Hensarling’s committee has approved Fed-reform legislation in the past that included proposals that might be a non-starter for Senate Democrats. Last June, the panel approved H.R. 5018, a measure that would’ve mandated periodical audits and congressional notification of rule-making decisions, as well as cost-benefit analyses. The bill never came to the House floor for a vote.
Bartlett Naylor, a financial policy advocate at Public Citizen who served as chief of investigations for the Senate Banking Committee in the late 1980s, said Hensarling and Shelby haven’t worked seamlessly together in the past, specifically on issues pertaining to the insurance industry. He also noted their differences on free market philosophies.
“Shelby and Hensarling come at the issue of banks from different angles,” Naylor said. He pointed out that Shelby was the only Republican senator to vote against the 1999 Gramm-Leach-Bliley Act, which included the Glass-Steagall repeal amendment authored by Hensarling’s former boss, Sen. Phil Gramm (R-Texas).
Gramm-Leach-Bliley allowed for the comingling of commercial and investment banking after 65 years of keeping the industries separate.
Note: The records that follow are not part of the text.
Q: What does PBEsol give for Mg2GeSiN4 (space group Pc, No. 7) (+3.6% axial strain along [100] at fixed cross-section) (remark: doubtful)?
A: The energy relative to the unstrained structure is 13.08 meV/atom.

Q: What does PBE give for bismuth nickelate (BiNiO3) (space group R3c, No. 161) (+4.5% biaxial (11-20) strain at constant perpendicular cell length)?
A: The largest local spin magnetic moment μ_spin is 0.677 μB, the energy relative to the unstrained structure is 32.42 meV/atom and the average in-plane stress (tensile positive) is 9.084 GPa.
Measurements on unstrained BiNiO3 (P-1) find an ordered moment of 1.76 μB (for Ni, 5 K, neutron powder diffraction).

Task: estimate the PBEsol result for ScTiCu2 (space group Pm, No. 6) (keeping the ScZrCu2 lattice).
Answer: mean distance to the closest neighbouring atom 2.599 angstrom and ⟨d_NN⟩ (Ti site, 7-fold coordination) 2.722 angstrom

Q: What does LDA give for Ge2Y2Te5 (space group P-3m1) (+0.75% biaxial strain in the (0001) plane)?
A: The atomic volume is 29.7 Å³ per atom.

Task: estimate the vdW-DF-cx result for FeNiI4 (space group C2/m, No. 12).
Answer: calculated bandgap energy 0.00 eV

Q: What does PBE give for NiAs-type MnSe (space group P63/mmc) (+3% biaxial strain in the (0001) plane)?
A: The atomic volume is 19.8 Å³ per atom.
When unstrained MnSe (P63mc) is measured, the volume is 24.70 Å³/atom (diffraction).

Q: What does PBE give for Pt2ZnSe3 (space group P-3m1) (remark: doubtful: it includes the strain energy of another functional's geometry)?
A: The formation energy is -0.23 eV atom⁻¹.

Task: estimate the LDA result for Ba3Al3SiGe2 (space group R32, No. 155) (ε_biax = +4.5% in the (0001) plane).
Answer: near-Fermi-level density of states (DOS, window half-width ≈ 0.2 eV) 0.633 states/eV per atom

Task: estimate the MACE-MPA-0 (machine-learned potential) result for Sc2In3AlN6 (space group Cm, No. 8) (ε_biax = -3.6% in the (001) plane).
Answer: energy relative to the unstrained structure 18.50 meV/atom and average in-plane stress (tensile positive) -3.293 GPa

Q: What does LDA give for ordered WS0.75Se1.25 (space group Pm, No. 6)?
A: The orientationally averaged effective hole mass (harmonic average) is 0.777 m_e.

Q: What does PET-OMat-S (machine-learned potential) give for ordered W0.5Mo0.5 (space group Cmmm, No. 65) (-1.6% uniaxial strain parallel to [001])?
A: The energy relative to the unstrained structure is 4.295 meV/atom and the uniaxial normal stress (compression negative) is -5.348 GPa.

Task: estimate the LDA result for ZnCdSi2O6 (space group R3) (at 10 GPa).
Answer: atomic volume 9.0 Å³ per atom

Q: What does GLLB-SC give for ordered Sb2Se1.5Te1.5 (space group Pm, No. 6) (-2% uniaxial strain parallel to [100])?
A: The average electron effective mass is 0.33 m_e.

Task: estimate the AM05 result for SrLa2TiO6 (space group R32, No. 155).
Answer: average electron effective mass 1.04 m_e

Task: estimate the PBEsol result for ordered Ta0.25Nb0.75P (space group C2/m, No. 12).
Answer: theoretical density 7.612 g/cc, mean distance to the closest neighbouring atom 2.457 angstrom, cell length a 11.77 angstrom, b 3.532 angstrom, c-axis length 6.199 angstrom and conventional-cell β 98.88 degrees

Task: estimate the LAK result for Au2GeCO (space group Amm2, No. 38) (remark: doubtful: it includes the strain energy of another functional's geometry).
Answer: formation energy 0.51 eV atom⁻¹

Task: estimate the SevenNet-l3i5+D3(BJ) (machine-learned potential) result for LiBiSCl2 (space group Cmcm, No. 63).
Answer: atomic volume 21.3 Å³ per atom

Task: estimate the PBE+D3(BJ) result for a sheet of BiSb3Se2Te4 (-0.5% biaxial strain in its plane).
Answer: E_vac − E_CBM 4.28 eV

Task: estimate the HSE06@PBE result for ordered Ge0.5Si0.5O2 (space group Cmmm, No. 65) (+2% axial strain along [100] at fixed cross-section).
Answer: calculated bandgap energy 4.83 eV

Task: estimate the r2SCAN+rVV10 result for chromium tribromide (CrBr3) (space group R-3, No. 148).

Both Naylor and Calabria said that Shelby might be especially motivated to reach a compromise on the Fed-reform issue because he has less than two years before his term as committee chairman expires, and as a result this could be his last chance to leave a lasting impact on the U.S. financial system.
“There is a sense of this is your last bite of the apple, at least this apple,” Calabria said. “He’s still going to be an influential senator, but this is his bite of the apple.”
“Shelby, as a veteran senator, is ideally more attuned to legacy,” Naylor said.
But it remains unclear whether Hensarling is equally committed to a cross-party compromise.
“The problem is that there is no incentive for Hensarling to move off of his position, which would be much more strongly interested in the auditing,” Barford said. “He doesn’t gain anything politically.”
Senate passage of a comprehensive Fed-reform bill, however, would put more pressure on the House to act.
“I think there are 60 votes for some kind of Fed reform,” Calabria said, referring to the threshold for overcoming a filibuster in the Senate. “I feel fairly certain that whatever package Shelby supports and can get out of the Senate is something Hensarling will like.”
Whether the two committees, and their chairmen, work together beforehand to make sure such legislation is agreeable to both sides is yet to be seen.
“We’ll definitely take a look at anything that moves in the Senate committee,” Emerson said.